Mary was perfectly open to God from the start.
That’s really what we are celebrating today in this Feast of the Presentation of Mary.
As the story goes, Saints Joachim and Anne brought their three year old daughter, Mary to be dedicated to the Lord in His Holy Temple — She was consecrated. Set apart. Given over to Him totally. This event is not recorded in any of the four canonical gospels, but it is an ancient story within the Church’s tradition, and I think we can learn a lot from it. Above all, it teaches us the supreme value of a life lived consistently for God.

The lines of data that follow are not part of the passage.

First-principles data

rock-salt LiCl [Fm-3m] / BEEF-vdW / isotropic shear modulus: 21.3 GPa / isotropic Young's modulus: 52.5 GPa / isotropic Poisson's ratio: 0.230 / elastic constant C11: 52.7 GPa / elastic constant C12: 22.3 GPa / elastic constant C13: 22.3 GPa; vs observed: shear modulus = 20.04 GPa (rock salt, 300 K, Hill average of measured single-crystal constants, ultrasonic pulse), Young's modulus = 47.97 GPa (NaCl structure, polycrystal, 298 K, Voigt-Reuss-Hill average of single-crystal constants, from single-crystal elastic constants), Poisson's ratio = 0.248 (NaCl structure, polycrystal, 298 K, Voigt-Reuss-Hill average of single-crystal constants, from single-crystal elastic constants), C11 = 49.27 GPa (single crystal, 295 K), C12 = 23.1 GPa (single crystal, 300 K)
tetragonal dicalcium magnesium disilicate (Ca$_{2}$MgSi$_{2}$O$_{7}$) [P$\bar{4}$2$_{1}$m] / GGA-PBE / isotropic shear modulus: 31.9 GPa / isotropic Young's modulus: 85.0 GPa / isotropic Poisson's ratio: 0.333 / elastic constant C11: 137 GPa / elastic constant C12: 85.1 GPa / elastic constant C13: 45.1 GPa; vs observed: C11 = 175 GPa (295 K, piezoelectric resonance), C13 = 66 GPa (295 K, piezoelectric resonance)
CeNiC2 [Amm2] / r²SCAN / isotropic shear modulus: 85.6 GPa / isotropic Young's modulus: 213 GPa / isotropic Poisson's ratio: 0.247 / elastic constant C11: 194 GPa / elastic constant C12: 66.0 GPa / elastic constant C13: 77.7 GPa
fcc gold / BEEF-vdW / isotropic shear modulus: 17.4 GPa / isotropic Young's modulus: 49.7 GPa / isotropic Poisson's ratio: 0.428 / elastic constant C11: 128 GPa / elastic constant C12: 108 GPa / elastic constant C13: 108 GPa; vs observed: shear modulus = 28 GPa (fcc, 293 K), Young's modulus = 78 GPa (isotropic), Poisson's ratio = 0.42 (fcc, as drawn), C11 = 186 GPa (fcc), C12 = 162 GPa (cubic, 298 K)
cubic potassium manganese fluoride / r2SCAN0 / isotropic shear modulus: 33.8 GPa / isotropic Young's modulus: 87.9 GPa / isotropic Poisson's ratio: 0.302 / elastic constant C11: 138 GPa / elastic constant C12: 42.0 GPa / elastic constant C13: 42.0 GPa; vs observed: shear modulus = 30.96 GPa (perovskite, single crystal, 298 K, Hill average of single-crystal constants, ultrasonic pulse), Poisson's ratio = 0.294 (perovskite, single crystal, 298 K, Hill average of single-crystal constants, ultrasonic pulse), C11 = 115.3 GPa (perovskite, 293 K, sound velocity), C12 = 39.7 GPa (perovskite, 293 K, sound velocity)
cubic lutetium oxide (Lu$_{2}$O$_{3}$) [Ia$\bar{3}$] / r2SCAN+D3 / isotropic shear modulus: 75.0 GPa / isotropic Young's modulus: 196 GPa / isotropic Poisson's ratio: 0.304 / elastic constant C11: 251 GPa / elastic constant C12: 124 GPa / elastic constant C13: 124 GPa; vs observed: shear modulus = 69.31 GPa (Mn2O3 type, polycrystal, 293 K, 96% dense, resonance), Young's modulus = 204 GPa, Poisson's ratio = 0.287 (293 K)
palladium cobaltate delafossite / AM05 / isotropic shear modulus: 91.0 GPa / isotropic Young's modulus: 241 GPa / isotropic Poisson's ratio: 0.324 / elastic constant C11: 334 GPa / elastic constant C12: 134 GPa / elastic constant C13: 153 GPa
portlandite calcium hydroxide / AM05 / isotropic shear modulus: 18.3 GPa / isotropic Young's modulus: 45.8 GPa / isotropic Poisson's ratio: 0.247 / elastic constant C11: 102 GPa / elastic constant C12: 30.6 GPa / elastic constant C13: 6.0 GPa; vs observed: shear modulus = 20.9 GPa (single crystal, Brillouin scattering), Young's modulus = 51.4 GPa (single crystal, Brillouin scattering), Poisson's ratio = 0.23 (single crystal, Brillouin scattering), C11 = 102 GPa (portlandite, single crystal, Brillouin spectroscopy), C12 = 32 GPa (portlandite, single crystal, Brillouin spectroscopy), C13 = 8.9 GPa (single crystal, Brillouin scattering)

Sometimes, I think we’d rather hear about the dramatic conversion stories of the saints than the quietly consistent discipleship of the Virgin Mary. Perhaps we can identify better with someone like Zaccheus, who goes completely off the rails and is ultimately brought back into the fold by God’s mercy when things looked most desperate. We like to hear about someone who is closed off from God, and then opened up by grace. We like to hear when someone is lost… and then spotted in the sycamore tree. We’re thrilled to hear how the eternal disaster was avoided, the horrid sinner rescued, the enslaved finally set free. It seems more exciting… more adventurous to us, right?
But that’s simply not the case! However good and beautiful those dramatic conversions are, a life lived consistently for God is always thrilling, always dramatic, always adventurous. Sin is anything but interesting. It’s a tired act! Been there, done that. Sin is boring. On the other hand, true holiness — no matter how much the world may try to paint it as stuffy, prudish, boring, and lame — is an epic quest into the very heart of the Infinite God, a God who desires nothing less than to give us everything. Anyone familiar with the life of the Virgin Mary can clearly see that her life — faithful, spotless, perfectly open to God’s will — is chock-full of adventure!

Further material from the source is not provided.